— AIM OF THE TASK —
Could you copy every line in the listing below that has the word "monoclinic"?

— THE DATA —

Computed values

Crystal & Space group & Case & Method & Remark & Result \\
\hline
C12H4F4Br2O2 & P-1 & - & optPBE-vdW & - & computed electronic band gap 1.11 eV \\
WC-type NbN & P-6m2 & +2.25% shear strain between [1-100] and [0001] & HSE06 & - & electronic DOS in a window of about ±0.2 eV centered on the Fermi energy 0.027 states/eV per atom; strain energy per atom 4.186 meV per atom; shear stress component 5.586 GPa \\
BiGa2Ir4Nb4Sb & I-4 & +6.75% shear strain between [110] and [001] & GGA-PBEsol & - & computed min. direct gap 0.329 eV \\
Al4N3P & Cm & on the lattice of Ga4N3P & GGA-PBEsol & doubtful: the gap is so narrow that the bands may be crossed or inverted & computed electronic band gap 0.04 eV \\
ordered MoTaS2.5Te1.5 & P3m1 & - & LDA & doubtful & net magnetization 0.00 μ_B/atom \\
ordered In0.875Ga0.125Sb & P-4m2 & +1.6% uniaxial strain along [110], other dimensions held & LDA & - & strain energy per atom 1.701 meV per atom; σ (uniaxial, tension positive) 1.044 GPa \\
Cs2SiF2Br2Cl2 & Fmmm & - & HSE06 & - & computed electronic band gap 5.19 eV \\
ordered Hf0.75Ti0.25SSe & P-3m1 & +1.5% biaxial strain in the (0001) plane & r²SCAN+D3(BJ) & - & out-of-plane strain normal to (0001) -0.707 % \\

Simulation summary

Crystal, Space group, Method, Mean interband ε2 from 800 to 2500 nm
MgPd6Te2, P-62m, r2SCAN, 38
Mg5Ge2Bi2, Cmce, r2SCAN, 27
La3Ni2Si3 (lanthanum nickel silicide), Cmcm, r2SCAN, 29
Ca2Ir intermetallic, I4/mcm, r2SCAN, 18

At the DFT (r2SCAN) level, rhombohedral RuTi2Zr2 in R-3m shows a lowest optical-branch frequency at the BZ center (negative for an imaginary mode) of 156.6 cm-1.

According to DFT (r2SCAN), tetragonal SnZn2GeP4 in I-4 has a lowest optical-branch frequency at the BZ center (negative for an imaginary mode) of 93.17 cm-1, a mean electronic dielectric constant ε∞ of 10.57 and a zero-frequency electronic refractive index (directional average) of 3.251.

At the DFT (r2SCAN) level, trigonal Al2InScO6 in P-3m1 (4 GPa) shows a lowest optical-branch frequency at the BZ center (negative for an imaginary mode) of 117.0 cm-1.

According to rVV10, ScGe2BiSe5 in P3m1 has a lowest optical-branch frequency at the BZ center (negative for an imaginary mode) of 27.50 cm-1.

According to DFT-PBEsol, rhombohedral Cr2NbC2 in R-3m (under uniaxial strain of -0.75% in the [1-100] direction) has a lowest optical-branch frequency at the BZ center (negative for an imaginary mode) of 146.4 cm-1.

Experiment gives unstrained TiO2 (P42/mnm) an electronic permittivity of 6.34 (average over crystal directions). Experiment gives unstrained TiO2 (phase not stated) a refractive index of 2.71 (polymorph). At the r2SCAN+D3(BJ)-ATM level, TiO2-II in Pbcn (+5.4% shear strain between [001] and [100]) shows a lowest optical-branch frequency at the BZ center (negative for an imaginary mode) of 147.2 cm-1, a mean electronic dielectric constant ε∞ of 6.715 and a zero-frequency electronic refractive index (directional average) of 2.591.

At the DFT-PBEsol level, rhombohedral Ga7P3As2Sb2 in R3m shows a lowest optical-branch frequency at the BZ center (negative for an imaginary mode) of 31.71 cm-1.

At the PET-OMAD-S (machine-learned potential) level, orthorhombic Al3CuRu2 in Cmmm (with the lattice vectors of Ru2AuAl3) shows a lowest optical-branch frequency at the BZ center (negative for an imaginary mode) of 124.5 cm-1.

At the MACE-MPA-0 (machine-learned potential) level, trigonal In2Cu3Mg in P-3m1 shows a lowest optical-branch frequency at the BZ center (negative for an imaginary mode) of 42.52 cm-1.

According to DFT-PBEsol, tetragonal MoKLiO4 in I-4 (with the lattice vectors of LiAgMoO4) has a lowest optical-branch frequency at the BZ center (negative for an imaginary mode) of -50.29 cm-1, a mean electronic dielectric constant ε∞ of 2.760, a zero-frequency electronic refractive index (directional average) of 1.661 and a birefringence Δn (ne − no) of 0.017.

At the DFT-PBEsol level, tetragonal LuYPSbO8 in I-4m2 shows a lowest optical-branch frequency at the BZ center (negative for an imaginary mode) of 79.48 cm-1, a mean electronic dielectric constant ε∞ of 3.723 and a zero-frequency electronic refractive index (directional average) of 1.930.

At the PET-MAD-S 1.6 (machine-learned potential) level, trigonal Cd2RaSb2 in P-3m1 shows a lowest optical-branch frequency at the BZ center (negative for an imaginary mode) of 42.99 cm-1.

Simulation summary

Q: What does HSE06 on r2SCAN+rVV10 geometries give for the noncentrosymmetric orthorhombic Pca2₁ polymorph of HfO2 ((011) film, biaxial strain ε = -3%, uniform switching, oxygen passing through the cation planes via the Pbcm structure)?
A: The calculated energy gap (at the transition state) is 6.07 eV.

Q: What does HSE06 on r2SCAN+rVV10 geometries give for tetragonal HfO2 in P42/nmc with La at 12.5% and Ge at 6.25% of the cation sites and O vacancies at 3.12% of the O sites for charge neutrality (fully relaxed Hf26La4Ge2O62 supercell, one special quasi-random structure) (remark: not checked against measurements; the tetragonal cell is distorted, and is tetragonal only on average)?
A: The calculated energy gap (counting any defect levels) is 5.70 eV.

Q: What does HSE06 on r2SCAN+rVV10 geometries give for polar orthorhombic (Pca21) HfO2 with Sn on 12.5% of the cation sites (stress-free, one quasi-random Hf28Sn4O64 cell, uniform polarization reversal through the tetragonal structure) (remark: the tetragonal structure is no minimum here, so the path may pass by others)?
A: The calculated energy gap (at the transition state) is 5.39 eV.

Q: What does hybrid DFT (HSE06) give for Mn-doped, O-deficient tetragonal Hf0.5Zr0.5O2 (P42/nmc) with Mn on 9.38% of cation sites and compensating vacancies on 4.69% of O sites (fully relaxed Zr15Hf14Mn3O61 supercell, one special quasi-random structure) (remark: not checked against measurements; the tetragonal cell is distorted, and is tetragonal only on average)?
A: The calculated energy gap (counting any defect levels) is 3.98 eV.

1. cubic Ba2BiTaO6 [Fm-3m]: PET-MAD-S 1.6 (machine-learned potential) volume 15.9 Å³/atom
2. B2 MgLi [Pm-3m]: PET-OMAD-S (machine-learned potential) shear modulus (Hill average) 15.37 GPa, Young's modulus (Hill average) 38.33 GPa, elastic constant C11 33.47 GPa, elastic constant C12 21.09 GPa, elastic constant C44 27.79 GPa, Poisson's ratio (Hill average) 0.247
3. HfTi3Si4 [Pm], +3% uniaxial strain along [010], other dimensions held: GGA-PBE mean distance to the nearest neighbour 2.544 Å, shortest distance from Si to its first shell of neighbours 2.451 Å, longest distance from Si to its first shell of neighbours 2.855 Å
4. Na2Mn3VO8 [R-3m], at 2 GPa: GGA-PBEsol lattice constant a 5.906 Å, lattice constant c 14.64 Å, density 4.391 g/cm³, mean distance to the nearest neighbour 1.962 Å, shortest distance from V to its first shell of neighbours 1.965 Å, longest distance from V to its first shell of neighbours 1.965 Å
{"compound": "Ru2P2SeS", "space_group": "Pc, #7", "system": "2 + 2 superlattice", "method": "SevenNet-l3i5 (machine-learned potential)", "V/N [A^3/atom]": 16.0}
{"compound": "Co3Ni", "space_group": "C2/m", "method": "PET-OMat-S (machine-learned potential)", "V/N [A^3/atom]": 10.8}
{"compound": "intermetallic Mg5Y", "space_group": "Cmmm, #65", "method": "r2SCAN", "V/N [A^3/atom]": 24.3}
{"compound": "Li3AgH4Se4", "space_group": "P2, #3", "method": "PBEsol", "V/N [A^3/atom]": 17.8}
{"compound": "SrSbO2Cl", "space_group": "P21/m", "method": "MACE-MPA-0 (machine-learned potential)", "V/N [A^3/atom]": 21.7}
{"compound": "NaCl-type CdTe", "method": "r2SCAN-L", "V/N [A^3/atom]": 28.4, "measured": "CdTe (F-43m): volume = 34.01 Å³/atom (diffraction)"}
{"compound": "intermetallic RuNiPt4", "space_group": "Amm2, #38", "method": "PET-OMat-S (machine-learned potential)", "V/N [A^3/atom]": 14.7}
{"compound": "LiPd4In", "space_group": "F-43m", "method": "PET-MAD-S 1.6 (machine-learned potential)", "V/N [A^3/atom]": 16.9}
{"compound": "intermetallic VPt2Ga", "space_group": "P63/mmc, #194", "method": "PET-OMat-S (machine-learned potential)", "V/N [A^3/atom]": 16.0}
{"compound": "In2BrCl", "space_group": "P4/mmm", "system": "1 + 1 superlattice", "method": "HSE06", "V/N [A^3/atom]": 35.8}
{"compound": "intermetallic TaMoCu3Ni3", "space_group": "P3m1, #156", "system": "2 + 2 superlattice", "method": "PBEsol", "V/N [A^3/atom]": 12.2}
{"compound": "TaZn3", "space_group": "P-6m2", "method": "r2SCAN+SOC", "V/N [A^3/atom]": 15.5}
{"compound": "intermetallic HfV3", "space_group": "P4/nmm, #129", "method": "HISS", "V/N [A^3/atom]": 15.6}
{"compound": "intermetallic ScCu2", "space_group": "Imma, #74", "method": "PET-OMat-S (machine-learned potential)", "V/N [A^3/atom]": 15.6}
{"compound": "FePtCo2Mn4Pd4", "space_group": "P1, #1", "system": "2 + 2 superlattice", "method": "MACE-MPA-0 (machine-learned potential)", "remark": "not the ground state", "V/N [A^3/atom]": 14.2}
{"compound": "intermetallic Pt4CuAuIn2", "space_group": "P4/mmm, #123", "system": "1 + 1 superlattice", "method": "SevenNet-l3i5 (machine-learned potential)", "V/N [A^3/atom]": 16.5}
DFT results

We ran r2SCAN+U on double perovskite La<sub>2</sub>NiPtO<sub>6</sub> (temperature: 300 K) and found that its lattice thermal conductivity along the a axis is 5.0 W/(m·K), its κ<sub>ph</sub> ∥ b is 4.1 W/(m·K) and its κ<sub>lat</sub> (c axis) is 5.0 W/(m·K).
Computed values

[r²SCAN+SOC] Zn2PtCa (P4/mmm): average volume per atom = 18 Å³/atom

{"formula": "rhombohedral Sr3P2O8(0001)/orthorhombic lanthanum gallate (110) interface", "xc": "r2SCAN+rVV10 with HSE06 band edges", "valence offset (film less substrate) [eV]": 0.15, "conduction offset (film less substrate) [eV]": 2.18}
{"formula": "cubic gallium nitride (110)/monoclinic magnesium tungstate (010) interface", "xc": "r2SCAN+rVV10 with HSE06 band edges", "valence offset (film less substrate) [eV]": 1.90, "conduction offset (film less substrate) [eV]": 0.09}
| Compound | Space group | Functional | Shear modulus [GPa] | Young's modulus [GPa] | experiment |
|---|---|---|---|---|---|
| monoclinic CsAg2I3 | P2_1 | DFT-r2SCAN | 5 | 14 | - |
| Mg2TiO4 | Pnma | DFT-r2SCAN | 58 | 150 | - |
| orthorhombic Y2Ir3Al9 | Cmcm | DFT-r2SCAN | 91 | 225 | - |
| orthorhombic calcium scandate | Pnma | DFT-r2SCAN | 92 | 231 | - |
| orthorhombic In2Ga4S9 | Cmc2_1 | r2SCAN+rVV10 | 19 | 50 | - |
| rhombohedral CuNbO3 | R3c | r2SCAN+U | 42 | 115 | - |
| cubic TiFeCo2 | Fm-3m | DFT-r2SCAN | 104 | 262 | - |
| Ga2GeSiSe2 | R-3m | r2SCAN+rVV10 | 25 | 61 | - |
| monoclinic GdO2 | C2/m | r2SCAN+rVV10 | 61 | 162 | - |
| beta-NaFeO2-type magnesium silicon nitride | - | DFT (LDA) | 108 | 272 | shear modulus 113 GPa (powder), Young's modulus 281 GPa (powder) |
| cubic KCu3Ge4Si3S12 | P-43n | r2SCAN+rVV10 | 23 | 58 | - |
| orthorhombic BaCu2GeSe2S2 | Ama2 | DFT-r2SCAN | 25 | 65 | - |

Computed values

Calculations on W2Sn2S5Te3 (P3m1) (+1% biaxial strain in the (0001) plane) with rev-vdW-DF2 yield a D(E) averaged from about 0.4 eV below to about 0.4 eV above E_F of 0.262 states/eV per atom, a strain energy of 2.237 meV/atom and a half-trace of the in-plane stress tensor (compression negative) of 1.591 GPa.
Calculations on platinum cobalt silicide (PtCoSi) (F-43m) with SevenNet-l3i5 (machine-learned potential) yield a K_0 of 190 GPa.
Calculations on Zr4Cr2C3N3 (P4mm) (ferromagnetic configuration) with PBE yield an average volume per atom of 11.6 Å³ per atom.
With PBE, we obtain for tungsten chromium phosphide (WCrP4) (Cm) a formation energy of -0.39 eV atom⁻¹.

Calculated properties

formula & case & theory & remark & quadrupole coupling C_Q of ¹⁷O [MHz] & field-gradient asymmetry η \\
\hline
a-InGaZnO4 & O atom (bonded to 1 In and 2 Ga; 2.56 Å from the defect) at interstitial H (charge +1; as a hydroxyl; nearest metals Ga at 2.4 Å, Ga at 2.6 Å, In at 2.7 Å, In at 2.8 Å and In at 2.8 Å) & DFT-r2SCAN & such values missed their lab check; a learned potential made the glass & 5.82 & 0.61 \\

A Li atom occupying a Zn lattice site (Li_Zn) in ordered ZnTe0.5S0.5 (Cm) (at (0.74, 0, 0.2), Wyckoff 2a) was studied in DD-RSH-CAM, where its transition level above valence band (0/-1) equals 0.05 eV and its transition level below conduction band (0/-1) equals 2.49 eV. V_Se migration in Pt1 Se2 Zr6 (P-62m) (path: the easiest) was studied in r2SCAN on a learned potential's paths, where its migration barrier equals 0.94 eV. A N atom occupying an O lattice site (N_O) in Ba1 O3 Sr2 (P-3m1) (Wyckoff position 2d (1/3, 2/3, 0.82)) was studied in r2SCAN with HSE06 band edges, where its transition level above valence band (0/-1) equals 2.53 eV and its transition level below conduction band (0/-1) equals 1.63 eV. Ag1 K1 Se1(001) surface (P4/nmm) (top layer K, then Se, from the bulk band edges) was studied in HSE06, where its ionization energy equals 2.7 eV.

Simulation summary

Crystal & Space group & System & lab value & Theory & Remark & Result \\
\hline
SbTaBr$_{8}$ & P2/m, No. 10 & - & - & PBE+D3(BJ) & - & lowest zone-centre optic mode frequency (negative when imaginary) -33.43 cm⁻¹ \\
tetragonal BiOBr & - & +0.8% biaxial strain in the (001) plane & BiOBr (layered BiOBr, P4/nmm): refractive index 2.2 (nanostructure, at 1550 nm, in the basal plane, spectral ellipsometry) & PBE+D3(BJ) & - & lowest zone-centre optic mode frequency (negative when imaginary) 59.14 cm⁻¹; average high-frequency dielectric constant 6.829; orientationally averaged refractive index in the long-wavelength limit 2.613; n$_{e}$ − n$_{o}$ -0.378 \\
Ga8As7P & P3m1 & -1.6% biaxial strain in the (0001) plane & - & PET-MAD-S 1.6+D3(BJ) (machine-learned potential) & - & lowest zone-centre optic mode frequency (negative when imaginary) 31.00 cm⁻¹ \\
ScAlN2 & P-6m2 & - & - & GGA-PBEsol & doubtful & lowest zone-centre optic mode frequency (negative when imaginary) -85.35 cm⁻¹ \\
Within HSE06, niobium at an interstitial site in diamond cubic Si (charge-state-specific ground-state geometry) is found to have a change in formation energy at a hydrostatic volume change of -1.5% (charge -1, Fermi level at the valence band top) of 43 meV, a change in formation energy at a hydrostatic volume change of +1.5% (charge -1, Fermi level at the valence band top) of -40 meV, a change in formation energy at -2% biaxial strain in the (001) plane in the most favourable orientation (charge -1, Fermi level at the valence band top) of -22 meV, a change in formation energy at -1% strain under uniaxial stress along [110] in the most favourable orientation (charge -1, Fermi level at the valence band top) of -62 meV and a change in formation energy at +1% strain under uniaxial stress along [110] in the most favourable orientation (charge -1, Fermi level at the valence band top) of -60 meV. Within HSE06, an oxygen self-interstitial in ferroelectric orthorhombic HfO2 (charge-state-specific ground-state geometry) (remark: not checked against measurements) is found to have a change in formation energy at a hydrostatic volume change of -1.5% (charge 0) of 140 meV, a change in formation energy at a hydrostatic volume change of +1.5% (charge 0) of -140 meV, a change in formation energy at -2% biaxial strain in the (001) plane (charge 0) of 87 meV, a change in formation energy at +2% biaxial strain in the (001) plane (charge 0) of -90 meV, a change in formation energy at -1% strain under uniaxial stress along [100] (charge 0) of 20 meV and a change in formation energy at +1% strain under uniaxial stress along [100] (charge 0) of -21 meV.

— TASK RESULT —
{"formula": "cubic gallium nitride (110)/monoclinic magnesium tungstate (010) interface", "xc": "r2SCAN+rVV10 with HSE06 band edges", "valence offset (film less substrate) [eV]": 1.90, "conduction offset (film less substrate) [eV]": 0.09}
| monoclinic CsAg2I3 | P2_1 | DFT-r2SCAN | 5 | 14 | - |
| monoclinic GdO2 | C2/m | r2SCAN+rVV10 | 61 | 162 | - |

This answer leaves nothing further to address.